USDA Invests Additional $325M to Promote ‘Climate-Smart Commodities’
TUSKEGEE, Ala. — The U.S. Department of Agriculture is investing $325 million in 71 projects being undertaken under its Partnerships for Climate-Smart Commodities initiative.
With this latest funding, announced Monday, the department has invested a total $3.1 billion in 141 tentatively selected projects.
The goal of the initiative is to expand markets for American producers who produce climate-smart commodities, leverage greenhouse gas benefits of climate-smart production and provide meaningful benefits to producers, including small and underserved producers.
“Expanding opportunities for small and underserved producers is a key goal of Partnerships for Climate-Smart Commodities,” said Agriculture Secretary Tom Vilsack during an appearance at Tuskegee University, the historically Black college and university in Alabama that is the lead partner on two Partnerships for Climate-Smart Commodity projects.

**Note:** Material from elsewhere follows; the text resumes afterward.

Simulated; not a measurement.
{"material": "Ba₀.₅Pb₀.₅TiO₃/BaTiO₃ on NdScO₃(001)", "family": "junctions of perovskite oxides", "design": {"substrate": "NdScO3", "face": "001", "first": "Ba0.5Pb0.5TiO3", "second": "BaTiO3"}, "junction": "Ba₀.₅Pb₀.₅TiO₃/BaTiO₃ on NdScO₃(001)", "structure": "perovskite", "substrate": "NdScO₃", "face": "(001)", "method": {"program": "dft", "version": "0.2.0 for most permittivities and relaxations of superlattices", "settings": "PAW at 520 eV. Each layer is relaxed in r²SCAN as a strained bulk crystal. Its band edges are those of a dielectric-dependent hybrid, which is PBE0 with its share of exact exchange set once to the inverse of the layer's electronic permittivity in r²SCAN. r²SCAN adds the shifts from a finer k-mesh and from spin–orbit coupling. The potentials at the atoms of an r²SCAN superlattice line up the two layers, whose middles are held while the interfaces relax, and the barriers are the mean of its two interfaces'."}, "check_against_measurements": {"summary": "The barrier for holes was compared with five measured junctions (Schafranek et al., 2011; Treske et al., 2015; Baniecki et al., 2017; Kim et al., 2019; Hoffmann et al., 2026), which are too few for a verdict. Two of the five are photoemission values that their authors think 0.3 and 0.4 eV too small, and two more junctions were left out since laboratories disagree. Its mean error was 0.58 eV in a value, more than the measured values' mean size of 0.34 eV, and 0.43 eV in a change between two junctions, which beats predicting no change (0.73 eV) only through one of the five. Two barriers calculated as 1.1 eV were measured as 0.16 and 0.30 eV, and one calculated as −0.54 eV as 0.15 eV. HSE06, which hadn't been chosen beforehand, did better on the same five, with 0.37 eV in a value and 0.16 eV in a change. The barrier for electrons did worse than predicting no change, with a mean error of 1.2 eV on six junctions, whose values were derived from valence offsets and gaps, or from tunnelling fits that their authors call underestimates (Kim et al., 2017 and 2019; Cho et al., 2021). Alloys and the gaps are unchecked.", "properties": {"barrier for holes": {"bar": "missed, with too few cases, an error in a change of 0.43 eV, against a bar of 0.35 and 0.73 for predicting no change, and an error in a value of 0.58 eV, against a bar of 0.17", "least_change_taken_as_resolved": "0.75 eV"}}, "failed": {"barrier for electrons": "an error in a change of 0.83 eV, against a bar of 0.13 and 0.27 for predicting no change"}}, "warnings": "An alloy is one small ordered cell, the interfaces are undoped, and the atoms don't vibrate. Whether a layer could be grown, or would relax its strain, separate or take another structure, is untested. Each bulk layer keeps a centre of inversion, so a ferroelectric is calculated unpolarised. The superlattice's free planes can polarise. In five junctions with a titanate, barring their moves in the plane changed the r²SCAN line-up by up to 0.05 eV. Relaxed in the DFT code's r²SCAN, eleven alloys' lattice constants lay from 0.1% below to 0.8% above the interpolated ones, so an alloy's strains can be out by that much. Two B cations in equal amounts are in rock-salt order, whose gap may be far from a random alloy's. The layers share an AO plane at one interface and a BO₂ plane at the other, and the barriers are the mean of the two. Those planes leave no charge even where the cations' valences differ, so any electron gas is left out.", "definitions": "The barrier for electrons is the second layer's conduction edge less the first's, and that for holes is the first's valence edge less the second's. Of the four methods, the last is the result, and the only one that the check against measurements speaks of. The substrate only sets the lattice in the plane. Strain is positive under tension, against a lattice that in an alloy is interpolated linearly between calculated ones.", "barriers_from_the_first_layer_into_the_second_eV": {"r²SCAN": {"electrons": -0.052, "holes": 0.29}, "HSE06": {"electrons": -0.094, "holes": 0.566}, "dielectric-dependent hybrid": {"electrons": -0.03, "holes": 0.551}, "that hybrid with spin–orbit coupling": {"electrons": -0.017, "holes": 0.555}}, "calculated_alignment": "between straddling and staggered, as one barrier is under 0.1 eV", "layers": [{"material": "Ba₀.₅Pb₀.₅TiO₃", "is_an_ordered_model_of_an_alloy": true, "strains_along_the_cell_vectors_in_the_plane_percent": [1.37, 1.37], "principal_strains_in_the_plane_percent": [1.37, 1.37], "strain_along_the_growth_percent": -0.99, "mean_bonds_A": {"Ti–O": 1.994}, "mean_B_O_B_angles_degrees": {"in the plane": 179.3, "across the plane": 180.0}, "electronic_permittivity_r2scan": 6.76, "share_of_exact_exchange": 0.148, "orbitals_of_the_edges_r2scan": {"valence": {"O 2p": 0.758, "Pb 6s": 0.241}, "conduction": {"Ti 3d": 0.998}}, "gap_eV": {"r²SCAN": 1.895, "HSE06": 2.711, "dielectric-dependent hybrid": 2.644, "that hybrid with spin–orbit coupling": 2.615}, "structure_before_relaxing_A": {"symbols": ["O", "O", "O", "O", "O", "O", "O", "O", "O", "O", "O", "O", "Ti", "Ti", "Ti", "Ti", "Ba", "Pb", "Ba", "Pb"], "cell": [[5.683, 0.0, 0.0], [0.0, 5.683, 0.0], [0.0, 0.0, 7.864365]], "positions": [[1.278675, 1.562825, -0.196586], [4.120175, 1.278675, 0.196586], [1.562825, 4.404325, -0.196586], [4.404325, 4.120175, 0.196586], [0.284183, 0.0, 1.966091], [2.557317, 2.8415, 1.966091], [1.278675, 1.562825, 4.128769], [4.120175, 1.278675, 3.735596], [1.562825, 4.404325, 4.128769], [4.404325, 4.120175, 3.735596], [-0.284183, 0.0, 5.898274], [3.125683, 2.8415, 5.898274], [0.0, 0.0, 0.0], [2.8415, 2.8415, 0.0], [0.0, 0.0, 3.932183], [2.8415, 2.8415, 3.932183], [2.8415, 0.0, 1.966091], [0.0, 2.8415, 1.966091], [2.8415, 0.0, 5.898274], [0.0, 2.8415, 5.898274]]}, "structure_after_relaxing_A": {"symbols": ["O", "O", "O", "O", "O", "O", "O", "O", "O", "O", "O", "O", "Ti", "Ti", "Ti", "Ti", "Ba", "Pb", "Ba", "Pb"], "cell": [[5.683, 0.0, 0.0], [0.0, 5.683, 0.0], [0.0, 0.0, 7.850546]], "positions": [[1.412197, 1.429304, 7.850356], [4.270785, 1.429284, 0.000337], [1.412215, 4.253716, 7.850209], [4.270803, 4.253696, 0.00019], [0.000311, -0.000163, 1.962637], [2.841083, 2.841595, 1.962637], [1.412197, 1.429304, 3.925463], [4.270785, 1.429284, 3.924936], [1.412215, 4.253716, 3.92561], [4.270803, 4.253696, 3.925083], [5.682689, 0.000163, 5.88791], [2.841917, 2.841405, 5.88791], [-0.0, -0.0, 0.0], [2.8415, 2.8415, 0.0], [-0.0, -0.0, 3.925273], [2.8415, 2.8415, 3.925273], [2.841466, 2e-05, 1.962637], [-2.5e-05, 2.841593, 1.962637], [2.841534, -2e-05, 5.88791], [2.5e-05, 2.841407, 5.88791]]}}, {"material": "BaTiO₃", "is_an_ordered_model_of_an_alloy": false, "strains_along_the_cell_vectors_in_the_plane_percent": [0.6, 0.6], "principal_strains_in_the_plane_percent": [0.6, 0.6], "strain_along_the_growth_percent": -0.43, "mean_bonds_A": {"Ti–O": 2.002}, "mean_B_O_B_angles_degrees": {"in the plane": 179.9, "across the plane": 179.9}, "electronic_permittivity_r2scan": 6.05, "share_of_exact_exchange": 0.165, "orbitals_of_the_edges_r2scan": {"valence": {"O 2p": 1.0}, "conduction": {"Ti 3d": 1.0}}, "gap_eV": {"r²SCAN": 2.133, "HSE06": 3.183, "dielectric-dependent hybrid": 3.165, "that hybrid with spin–orbit coupling": 3.153}, "structure_before_relaxing_A": {"symbols": ["O", "O", "O", "O", "O", "O", "O", "O", "O", "O", "O", "O", "Ti", "Ti", "Ti", "Ti", "Ba", "Ba", "Ba", "Ba"], "cell": [[5.683, 0.0, 0.0], [0.0, 5.683, 0.0], [0.0, 0.0, 7.959291]], "positions": [[1.278675, 1.562825, -0.199005], [4.120175, 1.278675, 0.199005], [1.562825, 4.404325, -0.199005], [4.404325, 4.120175,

“Small and underserved producers are facing the impacts of climate change head on, with limited resources, and have the most to gain from leveraging the growing market demand for agricultural goods produced in a sustainable, climate-smart way,” Vilsack said. “Our goal is to expand markets for climate-smart commodities and ensure that small and underserved producers reap the benefits of these market opportunities.”
According to the department, the Partnerships for Climate-Smart Commodities funding opportunity had high demand from across agriculture and forestry.

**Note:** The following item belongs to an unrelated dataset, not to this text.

9.566], [-11.187, 0.881, 9.566], [-12.712, -2.642, 9.566], [-10.297, -3.743, 9.566], [-13.602, 1.982, 9.566], [-0.89, 4.624, 9.566], [-2.415, 1.101, 9.566], [0.0, 0.0, 9.566], [-3.305, 5.725, 9.566], [-4.831, 2.202, 9.566], [-5.72, 6.826, 9.566], [-4.386, -0.11, 8.22], [-5.276, 4.514, 8.22], [-6.801, 0.991, 8.22], [-7.691, 5.615, 8.22], [-9.216, 2.092, 8.22], [-10.742, -1.431, 8.22], [-8.326, -2.532, 8.22], [-11.632, 3.193, 8.22], [-13.157, -0.33, 8.22], [-14.683, -3.853, 8.22], [-12.267, -4.954, 8.22], [-15.572, 0.771, 8.22], [-2.86, 3.413, 8.22], [-3.75, 8.037, 8.22], [-2.415, 1.101, 7.018], [-3.305, 5.725, 7.018], [-4.831, 2.202, 7.018], [-5.72, 6.826, 7.018], [-7.246, 3.303, 7.018], [-8.771, -0.22, 7.018], [-6.356, -1.321, 7.018], [-9.661, 4.404, 7.018], [-11.187, 0.881, 7.018], [-12.712, -2.642, 7.018], [-10.297, -3.743, 7.018], [-13.602, 1.982, 7.018], [-15.128, -1.541, 7.018], [-14.238, -6.165, 7.018]]}}], "notes_on_the_results": {"notes": ["in the first cell, the contact's top atoms have rearranged, by up to 1.46 Å over the learned potential's relaxation and DFT's, while the slab's underside was held flat, so the barriers and the step in the vacuum level include any change that this makes in the contact", "in the first cell, the atoms of the sheet's lowest plane lie from 0.33 to 2.32 Å over the contact's top plane, and the barriers are means over places that differ by up to 0.30 eV", "in the second cell, the contact's top atoms have rearranged, by up to 1.44 Å over the learned potential's relaxation and DFT's, while the slab's underside was held flat, so the barriers and the step in the vacuum level include any change that this makes in the contact", "in the second cell, the atoms of the sheet's lowest plane lie from 0.34 to 2.32 Å over the contact's top plane, and the barriers are means over places that differ by up to 0.27 eV", "a bond in the sheet has changed by over 10%, so the barriers only say where the free sheet's edges would lie"]}, "run_times": ["starting structure from the learned potential PET-MAD, 2 runs (110 to 124 atoms): 169 to 275 s each on 16 vCPUs (AMD EPYC).", "r²SCAN+rVV10 relaxation in our DFT code, 3 runs (110 to 124 atoms): 348 to 5,480 s each on 60 vCPUs (AMD EPYC, Intel Xeon).", "r²SCAN+rVV10 single point in our DFT code, 2 runs (110 to 124 atoms): 392 to 419 s each on 60 vCPUs (Intel Xeon).", "r²SCAN+rVV10 single points on the whole and its two parts in our DFT code, 2 runs (110 to 124 atoms): 217 to 224 s each on 60 vCPUs (AMD EPYC)."]}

Between two funding pools, the USDA received over 1,000 proposals requesting more than $20 billion in funds from more than 700 entities, including nonprofit organizations; for-profits and government entities; farmer cooperatives; conservation, energy and environmental groups; state, tribal and local governments; universities; small businesses; and large corporations.
Applications were received from all 50 states, tribal lands, Washington, D.C., and Puerto Rico, ag officials said.
All of the projects funded through Partnerships for Climate-Smart Commodities require meaningful involvement of small and underserved producers.
The second funding pool was particularly focused on innovative projects that emphasize enrolling small and underserved producers and investing in measuring, monitoring, reporting and verifying the benefits of climate-smart practices at minority-serving institutions.
Partnerships for Climate-Smart Commodities projects benefit from a diverse range of project partners, including more than 30 minority-serving institutions, more than 20 tribal partners and many groups focused on working with small and underserved producers.
Projects include support for activities that will expand and increase producer access to markets for climate-smart commodities, provide financial and technical assistance to support climate-smart production practice implementation, include investments in quantifying and monitoring the greenhouse gas benefits of those practices, and bringing the resulting commodities to new markets.
The USDA is currently in negotiations regarding the first 70 projects and will work with the applicants for all 141 identified projects to finalize the scope and funding levels in the coming months. Funding will be provided by the USDA’s Commodity Credit Corporation.